Re: [tip: sched/core] sched/fair: Multi-LLC select_idle_sibling()

From: Peter Zijlstra
Date: Mon Jun 05 2023 - 13:56:51 EST


On Mon, Jun 05, 2023 at 05:25:30PM +0200, Marek Szyprowski wrote:
> On 31.05.2023 14:04, tip-bot2 for Peter Zijlstra wrote:
> > The following commit has been merged into the sched/core branch of tip:
> >
> > Commit-ID: c7dfd6b9122d29d0e9a4587ab470c0564d7f92ab
> > Gitweb: https://git.kernel.org/tip/c7dfd6b9122d29d0e9a4587ab470c0564d7f92ab
> > Author: Peter Zijlstra <peterz@xxxxxxxxxxxxx>
> > AuthorDate: Tue, 30 May 2023 13:20:46 +02:00
> > Committer: Peter Zijlstra <peterz@xxxxxxxxxxxxx>
> > CommitterDate: Tue, 30 May 2023 22:46:27 +02:00
> >
> > sched/fair: Multi-LLC select_idle_sibling()
> >
> > Tejun reported that when he targets workqueues towards a specific LLC
> > on his Zen2 machine with 3 cores / LLC and 4 LLCs in total, he gets
> > significant idle time.
> >
> > This is, of course, because of how select_idle_sibling() will not
> > consider anything outside of the local LLC, and since all these tasks
> > are short running the periodic idle load balancer is ineffective.
> >
> > And while it is good to keep work cache local, it is better to not
> > have significant idle time.
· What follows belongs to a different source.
Computed values

According to PBEsol on rescaled r2SCAN geometries, vacancy-trapped bromine in Mo (Im-3m, #229) (relative to the vacancy-free host, Br adjacent to 14 Mo, HBr as Br source and H2 as by-product) (remark: not checked against measurements) has a heat of solution without zero-point correction of 3.20 eV and a dissolution energy with r2SCAN zero-point correction of 3.19 eV. According to harmonic transition-state theory on r2SCAN+rVV10//rev-vdW-DF2, the reaction Al(CH2CHCH2)Cl2* → Al(CH2CHCH2)Cl* + Cl* on Al/Ir-terminated IrAl(110) (remark: the same calculation in rev-vdW-DF2 missed its lab check on barriers) has a log10 of the forward rate constant in s⁻¹ at 200 °C of 9.9, a log10 of the forward rate constant in s⁻¹ at 300 °C of 10.4, a log10 of the forward rate constant in s⁻¹ at 400 °C of 10.8, a log10 of the site-normalized backward rate constant in s⁻¹ at unit coverages, 300 °C of 10.3 and a log10 of the reactive uptake coefficient per gas-surface collision at T = 300 °C of 0.0. According to HSE, substitutional Sn on the Si site neighboring an interstitial H atom in alpha-quartz SiO2 (P3_221, #154) (charge 0, spin 1/2, about C1 symmetry, nucleus: O with 1 Si at 1.61 Å and 1 Sn at 1.95 Å, 1.95 Å from the atom with the most spin) has an atomic p spin population ρp (PAW sphere) of 0.099 electrons. At the r2SCAN+rVV10 on rescaled rev-vdW-DF2 geometries level, Ga substituting for one Si atom at a depth of 4.2 Å in Si-terminated TaSi2(10-12) (remark: the same calculation in rev-vdW-DF2 missed its lab check on pure metals) shows a substitutional incorporation energy (Ga source: gaseous GaH3 minus 3/2 H2, Si sink: crystalline Si) of -1.07 eV. At the GGA-PBEsol level, layered hexagonal phase of ZnO with a magnesium cation fraction of 33.3%, constrained to stay flat (epitaxially strained to the (0001) plane of the wurtzite phase at +1% biaxial strain, single Zn32Mg16O48 SQS) (remark: not checked against measurements) shows a film energy relative to the wurtzite-type film of 148.7 meV per formula unit. At the HSE level, the oxygen vacancy after addition of 2 H in the near-interface region of Al2O3 (amorphous) on In2O3(001) (bixbyite) (7.3 Å away from interface 1, within the bixbyite In2O3) (remark: one site in one model; the passivant doesn't stay bonded at the defect; an unsure charge correction; not checked against measurements) shows a binding energy (positive if bound) relative to 2 separate atoms of interstitial H 7.3 Å into the bixbyite In2O3 (Fermi level at the VBM of bixbyite In2O3) of -0.56 eV and a binding energy (positive if bound) relative to 2 separate atoms of interstitial H 7.3 Å into the bixbyite In2O3 (Fermi level at mid-gap of bixbyite In2O3) of -0.56 eV. According to HSE06 on r2SCAN geometries, an O atom (neighbours Ga at 1.85 Å (which has 4 O), Ga at 1.90 Å (3 O), Zn at 1.91 Å (3 O); 2.63 Å from the defect) at an O vacancy holding one H (charge 0; as H on metal; the missing O was bonded to 1 Ga and 3 Zn; nearest metals Zn at 1.7 Å, Ga at 1.8 Å, Zn at 2.0 Å, In at 3.2 Å and Ga at 3.5 Å) in amorphous InGaZnO_x (In/Ga/Zn molar ratio 3/2/1) (remark: a learned potential made the glass; this form is never the stable one in HSE06) has a s-like net spin within the atom's PAW radius of 0.005 electrons and a p-electron spin moment of the atom within its PAW sphere of 0.057 electrons. According to harmonic transition-state theory on r2SCAN+rVV10//rev-vdW-DF2, the reaction AlH2(N(CH3)3)* → AlH2* + N(CH3)3* on Al-terminated γ-TiAl(110) (remark: the same calculation in rev-vdW-DF2 missed its lab check on barriers; the slab's lower magnetic state isn't used) has a log10 of the forward rate constant in s⁻¹ at 200 °C of 6.1, a log10 of the forward rate constant in s⁻¹ at 300 °C of 7.4, a log10 of the forward rate constant in s⁻¹ at 400 °C of 8.3 and a log10 of the site-normalized backward rate constant in s⁻¹ at unit coverages, 300 °C of 7.9. At the optB88-vdW//rev-vdW-DF2 level, the reaction MoCp(NH)* → Mo(NH)* + (Cp)* on Mo/N-terminated β-Mo2N(001) (remark: the same calculation in rev-vdW-DF2 missed its lab check; the saddle has no imaginary mode on a rigid slab; close to its periodic image, so may depend on the cell's size; a much lower path may exist; DFT didn't follow the whole path) shows a barrier height from the adsorbed reactant to the transition state of 1.84 eV. According to GGA-PBEsol, diffusion of the Al self-interstitial in bulk θ-CuAl2 (remark: the same calculation in r2SCAN missed its lab check; the defect's lowest form includes an antisite, and might come apart) has an energy barrier for migration of 0.87 eV. According to r2SCAN + a Boltzmann size-effect model, D022 Al3Ta (I4/mmm, #139) (D0_22 structure, (111) single crystal, transport along [1-10], fully diffuse surface scattering (p = 0)) (remark: not checked against measurements; its bulk resistivity comes from a calculation that missed its lab check) has a 295 K resistivity of a square nanowire, 5 nm × 5 nm cross-section of 130 uOhm cm, a 295 K resistivity of a square nanowire, 10 nm × 10 nm cross-section of 78.9 uOhm cm and a 295 K resistivity of a square nanowire, 20 nm × 20 nm cross-section of 52.0 uOhm cm. At the LAK on r2SCAN geometries level, an O atom (bonded to 4 In; 2.87 Å from the defect) at interstitial H (charge +1; as a hydroxyl; nearest metals Zn at 2.2 Å, In at 2.6 Å, In at 2.7 Å, In at 2.8 Å and In at 2.9 Å) in amorphous InGaZnO_x (In/Ga/Zn molar ratio 10/1/1) (remark: such values missed their lab check; a learned potential made the glass) shows an electric quadrupole coupling constant C_Q of the O-17 nucleus of 3.39 MHz. At the HISS level, an O vacancy near the interface of SiO2 on Si3N4 (1.5 Å from interface 1 in a-SiO2, coordinated by 2 Si, EF at the a-Si3N4 VBM, chemical potential referenced to O2 molecules) (remark: one site in one model; not converged with the cell's size; not checked against measurements) shows a defect formation energy in charge state +2 of 4.39 eV. At the r2SCAN+SOC + Boltzmann transport with a constant mean free path level, L12 LuPt3 (Pm-3m, #221) (r²SCAN geometry) (remark: not checked against measurements) shows a transverse Lorentz-force magnetoresistance Δρ/ρ (mean over three axes, B × MFP = 100 T nm) of 0.63 %, a transverse Lorentz-force magnetoresistance Δρ/ρ (mean over three axes, B × MFP = 1000 T nm) of 23 %, a three-axis-averaged longitudinal orbital magnetoresistance at Bλ = 100 T·nm of 0.41 % and a three-axis-averaged longitudinal orbital magnetoresistance at Bλ = 1000 T·nm of 20 %. According to r²SCAN, a Zn atom (neighbours O at 1.90, 1.93 and 2.01 Å; nearest metal Zn at 2.75 Å; 1.76 Å from the defect) at an O vacancy (charge +1; the missing O was bonded to 1 In and 2 Zn; nearest metals Zn at 1.8 Å, In at 1.9 Å, Zn at 1.9 Å, Zn at 2.9 Å and In at 3.0 Å) in amorphous InGaZnO_x (In/Ga/Zn molar ratio 1/1/4) (remark: not checked against measurements; a learned potential made the glass; the isotropic part lacks core polarization; this form is never the stable one in HSE06) has a ⁶⁷Zn isotropic hyperfine parameter A_iso of 82.0 MHz, a ⁶⁷Zn hyperfine tensor eigenvalue closest to zero of 73.0 MHz, an intermediate-magnitude ⁶⁷Zn A-tensor principal component of 75.0 MHz and a principal ⁶⁷Zn hyperfine coupling constant of largest magnitude of 98.0 MHz. According to r²SCAN, an O atom (neighbours Ga at 1.87 Å (which has 4 O), Zn at 2.13 Å (4 O), In at 2.27 Å (5 O), In at 2.53 Å (4 O); 1.94 Å from the defect) at an O vacancy (charge +1; the missing O was bonded to 2 In and 1 Zn; nearest metals In at 2.0 Å, In at 2.1 Å, Zn at 2.1 Å, Ga at 2.9 Å and Zn at 3.4 Å) in amorphous InGaZnO4 (cooled at 3 K/ps) (remark: not checked against measurements; a learned potential made the glass; this form is never the stable one in HSE06) has a ¹⁷O isotropic hyperfine coupling constant of -73.1 MHz, an oxygen-17 principal hyperfine parameter A of smallest magnitude of -66.9 MHz, a ¹⁷O hyperfine coupling Ayy (intermediate-magnitude principal value) of -67.2 MHz and a principal value of A(¹⁷O) with the largest magnitude of -85.1 MHz. At the RPBE level, GaN (P6_3mc, #186) (WZ, (10-10)[0001] shear loading, other σij = 0) shows a true shear stress τ at γ = 1.4% of 1.22 GPa, a true shear stress τ at γ = 3.5% of 3.04 GPa, a true shear stress τ at γ = 7% of 6.05 GPa, a true shear stress τ at γ = 10.5% of 9.02 GPa, a true shear stress τ at γ = 14% of 11.9 GPa and a true shear stress τ at γ = 17.5% of 14.7 GPa. At the r2SCAN+rVV10 level, a loss peak (mostly the Si-H stretch of SiH bonded to three Si) in the infrared difference spectrum (after less before, reacting groups only, field normal to the surface, 20 cm-1 line width) of the step Si2H6(g) → SiH3* + SiH3* (at two bonded surface atoms (bare Ge and bare Ge)) on Si(110) slab with H atoms on the remaining surface sites (cell area 1.3 nm²) (remark: not checked against measurements; this method's intensities are noisy on Si and Ge, and weak ones by twofold or more; the product may have lower forms) shows a magnitude of the negative IR difference peak per cell, as the intensity of one line of equal height of 19 km/mol. At the r2SCAN+rVV10 level, acetic acid adsorbed on bare Ru(0001) slab (1.01 nm² supercell) shows a dipole moment change per cell upon adsorption (positive end outward = positive) of 0.56 e Å, a work-function shift on adsorption of -1.02 eV, a zero-point energy (ZPE) contribution to the adsorption energy of -0.01 eV and a ΔS_ads^harm at 250 °C, 1 bar of -161 J/(mol K). According to rev-vdW-DF2, clean Si-Co-Si trilayer-terminated CoSi2(111) with adsorbed HCHO (undissociated, 0.91 molecules/nm²) has a shortest interfacial O-Si bond, adsorbate O to substrate Si of 1.76 Å. At the DFT-LDA level, AlN (wurtzite), Sc content 20.8% of cation sites (zero stress, one Al38Sc10N48 special quasirandom structure (SQS)) shows a lattice constant a of 3.180 Å and a c-axis length of 4.957 Å. At the LAK on r2SCAN geometries level, a Ga atom (neighbours O at 1.84, 1.87 and 1.91 Å; nearest metal Ga at 3.04 Å; 1.8 Å from the defect) with the most spin in its sphere at an O vacancy (charge +1; the missing O was bonded to 1 In, 2 Ga and 1 Zn; nearest metals Ga at 1.8 Å, In at 1.9 Å, Ga at 2.5 Å, Zn at 2.6 Å and Ga at 3.8 Å) in amorphous In-Ga-Zn oxide (In:Ga:Zn = 1:2:1) (remark: not checked against measurements; a learned potential made the glass; the isotropic part lacks core polarization; this form is never the stable one in HSE06) shows a ⁶⁹Ga isotropic hyperfine coupling constant of 1559 MHz, a principal value of A(⁶⁹Ga) with the smallest magnitude of 1497 MHz, a principal ⁶⁹Ga hyperfine coupling constant of intermediate magnitude of 1501 MHz and a largest-magnitude ⁶⁹Ga A-tensor principal component of 1680 MHz. According to RPBE on rev-vdW-DF2 geometries, Sc single atom + V_S(top) in free-standing 1H-TaS2 monolayer (remark: the same calculation in r2SCAN+rVV10 missed its lab check) has a saddle-point energy for permeation relative to the free atom of -2.32 eV and a transition-state energy for passing through the sheet, relative to an adatom on the pristine sheet of 3.35 eV. According to r2SCAN+rVV10, polar orthorhombic (Pca21) HfO2 with Sn on 12.5% of the cation sites (stress-free, one quasi-random Hf28Sn4O64 cell, single domain, axis 1 the long one and 3 along the polarization as counted from fluorite) (remark: not checked against measurements) has a 33 component of the piezoelectric stress tensor e of -1.91 C m⁻², a 31 component of the piezoelectric stress tensor e of -2.58 C m⁻², a 32 component of the piezoelectric stress tensor e of -1.70 C m⁻², a 15 component of the piezoelectric stress tensor e of -0.39 C m⁻² and a 24 component of the piezoelectric stress tensor e of 0.44 C m⁻².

Therefore, have select_idle_sibling() try
> > other LLCs inside the same node when the local one comes up empty.
> >
> > Reported-by: Tejun Heo <tj@xxxxxxxxxx>
> > Signed-off-by: Peter Zijlstra (Intel) <peterz@xxxxxxxxxxxxx>
>
> This patch landed in today's linux next-20230605 as commit c5214e13ad60
> ("sched/fair: Multi-LLC select_idle_sibling()"). Unfortunately it causes
> regression on my ARM 64bit Exynos5433-based TM2e test board during the
> CPU hotplug tests. From time to time I get the NULL pointer dereference.
> Reverting $subject on top of linux-next fixes the issue. Let me know if
> I can help somehow debugging this issue. Here is a complete log (I've
> intentionally kept all the stack dumps, although they don't look very
> relevant...):

Moo... OK, since our friends from AMD need some tuning on this anyway,
i'm going to pull the patch entirely. And we'll try again once they've
sorted out the best way to do this.